4. Osama Bin Laden: In recognition of the growing threat posed by Osama bin Laden and his al-Qaida network, CIA Director George Tenet, in a December 1998 memorandum distributed to his deputies, in effect “declared war” on the Saudi exile. But despite Tenet’s declaration that “no resources or people (be) spared,” investigators said there was no significant shift of resources or personnel to counterterrorism, and members of both the CIA and FBI units charged with assessing and disrupting al-Qaida reported being “seriously overwhelmed by the volume of information and workload” prior to Sept. 11.

5. Sept. 11 Planner: Information obtained since Sept. 11 “suggests that a particular al-Qaida leader may have been instrumental in the attacks.” U.S. intelligence experts have known about the individual since 1995, but “did not recognize his growing importance to al-Qaida … and did not anticipate his involvement in a terrorist attack of Sept. 11’s magnitude.” The individual is not identified in the report because the CIA declined to declassify material referring to him.

6. Warning Signs: Analysts had “general indications” during the spring and summer of 2001 that a possible terrorist attack against the United States or U.S. interests overseas was being planned, and internal warnings were circulated in the government. In a July 2001 briefing for senior administration officials, intelligence officials said that bin Laden was planning to launch a “spectacular (attack) … designed to inflict mass casualties against U.S. facilities or interests” in the coming weeks. But no information has been uncovered that specifically indicated that attacks were planned on Sept. 11 or identified the targets to be hit.

7. Fragmentation: There were large blocks of information suggesting that terrorist attacks were in the offing, but the pieces of information were not effectively shared by the 14 agencies and military branches that make up the U.S. intelligence community and therefore could not be assembled into a greater whole that could have led to prevention of the Sept. 11 attacks.

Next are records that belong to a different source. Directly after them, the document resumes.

Calculated properties

formula	system	theory	remark	result
one Co atom on freestanding single-layer h-BN with an isolated N monovacancy	-	rev-vdW-DF2 on r2SCAN+rVV10 geometries	not checked against measurements; leaving the opening costs more	barrier to pass through the sheet from where it lands (from above) 3.04 eV; barrier to pass through the sheet from where it lands (from below) 3.04 eV
gas-phase reaction MgCp(OMe) → MgCp + OMe	-	a collision-limit estimate on PBE0-D3(BJ)	not checked against measurements	log10 of an upper bound on the high-pressure rate constant in s⁻¹ (200 °C) -22.3; log10 of an upper bound on the high-pressure rate constant in s⁻¹ (300 °C) -15.1; log10 of an upper bound on the high-pressure rate constant in s⁻¹ (400 °C) -10.1
gas-phase reaction WCl6 → WCl5 + Cl	-	ωB97M(2)//PBE0-D3(BJ)	spin-orbit coupling is treated only roughly	reaction enthalpy at 298 K 205.3 kJ/mol
acac* + CH3OH* → Hacac* + CH3O* on Ru(10-15)	Hacac: acetylacetone (enol), acac: acetylacetonate	r2SCAN+rVV10//rev-vdW-DF2	not checked against measurements	reaction energy (each species adsorbed separately) -0.23 eV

Computed values

With GGA-PBE, we obtain for Lu₂AsPO₈ in No. 119 (-0.8% biaxial strain in the (100) plane) a theoretical direct gap E_g,dir of 4.349 eV. Calculations on PbCa₂F₆ in No. 164 with RPBE yield a theoretical direct gap E_g,dir of 5.151 eV. With PBEsol+D3(BJ), we obtain for CuAuRb₆O₂ in No. 187 (+3.6% biaxial strain in the (0001) plane) a theoretical direct gap E_g,dir of 0.959 eV. Calculations on ordered Si₀.₅Ge₀.₅O₂ in No. 65 with HSEsol yield a theoretical direct gap E_g,dir of 5.068 eV.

compound; symmetry; system; method; remark; result; expt.
GaCrWO6; Pbcn, No. 60; -; r2SCAN+U; -; magnetization M 0.00 Bohr magnetons per atom; -
Cs12Ag6F19; P-1, No. 2; -; DFT-r2SCAN; -; "ρ 5.03 g/cm³; ΔE vs. competing phases 25 meV atom⁻¹; atomization energy per atom 3.43 eV per atom"; -
Cs2PbF6; P-3m1; -; DFT-HSE06; -; heat of formation -2.50 eV per atom; -
Cs2LiLuF6; Fm-3m, No. 225; -; r2SCAN0; -; calculated electronic band gap 10.76 eV; -
LuHf2TaO8; P1, No. 1; -; DFT-r2SCAN; -; heat of formation -3.62 eV per atom; -
KIrTe2; R-3m; -; DFT-r2SCAN; -; magnetization M 0.00 Bohr magnetons per atom; -
Li2Cu3AlO6; C2/m, No. 12; -; DFT-r2SCAN; -; magnetization M 0.00 Bohr magnetons per atom; -
Bi2TeCl; R-3m; -; r2SCAN+rVV10; -; heat of formation -0.52 eV per atom; -
CoGe(BO3)2; R-3, No. 148; -; PBE+U; the magnetic order is undecided; "maximum on-site magnetic moment 2.63 μ_B; saturation magnetization 0.00 T; energy of the lowest non-ferromagnetic order relative to the ferromagnetic state 0.0 meV per magnetic atom"; -
LaHfSbO6; P312, No. 149; -; DFT-PBE; -; magnetization M 0.00 Bohr magnetons per atom; -
CoVF8; C2/c, No. 15; -; r2SCAN+U; -; heat of formation -2.52 eV per atom; -
Au2In2Ga; P63/mmc, No. 194; -; DFT-r2SCAN; -; bulk modulus 78 GPa; -
scheelite-type yttrium orthoarsenate; -; -; DFT-r2SCAN; -; heat of formation -2.61 eV per atom; -
Si5Te8I2Br2; P1, No. 1; anion: Te; r2SCAN+D4; -; reaction energy for hydrolysis to H2Te -0.99 eV per H₂O; -
CrVO4; Pna21; -; r2SCAN+U; -; mean atomic volume 9.7 Å3/atom; CrVO4 (Cmcm): volume = 11.38 Å³/atom (diffraction)
RbKO; R-3m; -; DFT-r2SCAN; -; electronic part of the relative permittivity at the r²SCAN level 3.09; -
YTh2H6; I4/mmm, No. 139; -; r2SCAN+rVV10; -; magnetization M 0.00 Bohr magnetons per atom; -
Y2Mn3Cu; P63/mmc; -; r2SCAN+rVV10; -; "ρ 6.00 g/cm³; atomization energy per atom 3.94 eV per atom; N(EF) 0.777 per eV per atom"; -
anti-Ruddlesden-Popper Ca4Sb2O; I4/mmm; -; BEEF-vdW; -; mean atomic volume 26.3 Å3/atom; volume = 25.53 Å³/atom (diffraction)
Ba2Os2Ir2B; Imm2; -; DFT-r2SCAN; -; "shear modulus μ 31 GPa; Young's modulus of elasticity 86 GPa"; -
CsBaRhH6; F-43m, No. 216; -; DFT-HSE06; -; calculated electronic band gap 4.02 eV; -
Cs2SrICl3; P4/nmm, No. 129; -; r2SCAN+rVV10; -; "ρ 3.41 g/cm³; ΔE vs. competing phases 37 meV atom⁻¹; atomization energy per atom 3.69 eV per atom"; -
Li17Mn7SeO25; Cm, No. 8; -; r2SCAN+U; the magnetic order is undecided; magnetization M 0.44 Bohr magnetons per atom; -
ThBe2C2; P-3m1; -; DFT-HSE06; -; calculated smallest direct gap 0.87 eV; -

Calculated properties

BaCuTe2O7 (Ama2) by r²SCAN => formation energy -1.54 eV atom⁻¹
PrAu2Al (Pnma) by r²SCAN => formation energy -0.77 eV atom⁻¹
TcRu (P-6m2) by r²SCAN => formation energy -0.07 eV atom⁻¹
MgPd (P4/mmm) by r²SCAN => formation energy -0.72 eV atom⁻¹
KNa2FeO3 (Pnma) by r2SCAN+U => formation energy -1.70 eV atom⁻¹
rock-salt germanium telluride by r²SCAN => formation energy 0.00 eV atom⁻¹; vs observed: GeTe (R3m): formation enthalpy -33.5 kJ/mol
SrCa3O4 (R-3m) by r²SCAN => formation energy -3.14 eV atom⁻¹
CdGaSbS (R3m) by r²SCAN => formation energy -0.51 eV atom⁻¹
TaMn (Pm-3m) by r²SCAN => formation energy -0.13 eV atom⁻¹
Zr6ZnO (P-1) by r²SCAN => formation energy -0.76 eV atom⁻¹
Al2CS (P-4m2) by r²SCAN => formation energy -0.67 eV atom⁻¹
GdMg5Sb4 (P-3m1) by r²SCAN => formation energy -0.63 eV atom⁻¹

| Compound | Space group | Functional | Remark | Energy of mixing ΔE_mix (reference states: PdCo₃Si₈ and PdIr₃Si₈, both in space group Cmmm) [meV per atom] |
|---|---|---|---|---|
| palladium cobalt iridium silicide PdCoIr₂Si₈ | #65 | DFT (PBE) | doubtful: it includes the strain energy of another functional's geometry | 8.421 |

Overall in my opinion I believe the fault to be too much intelligence gathered by too many agencies with no central coordination or analyzation.

Your thoughts?
 
One of the better observations I heard post 9/11 was that it was not a failure of intelligence, it was a failure of imagination. Even if they had all the pieces of the puzzle, no one would have put them together in a fashion that would have equaled what happened.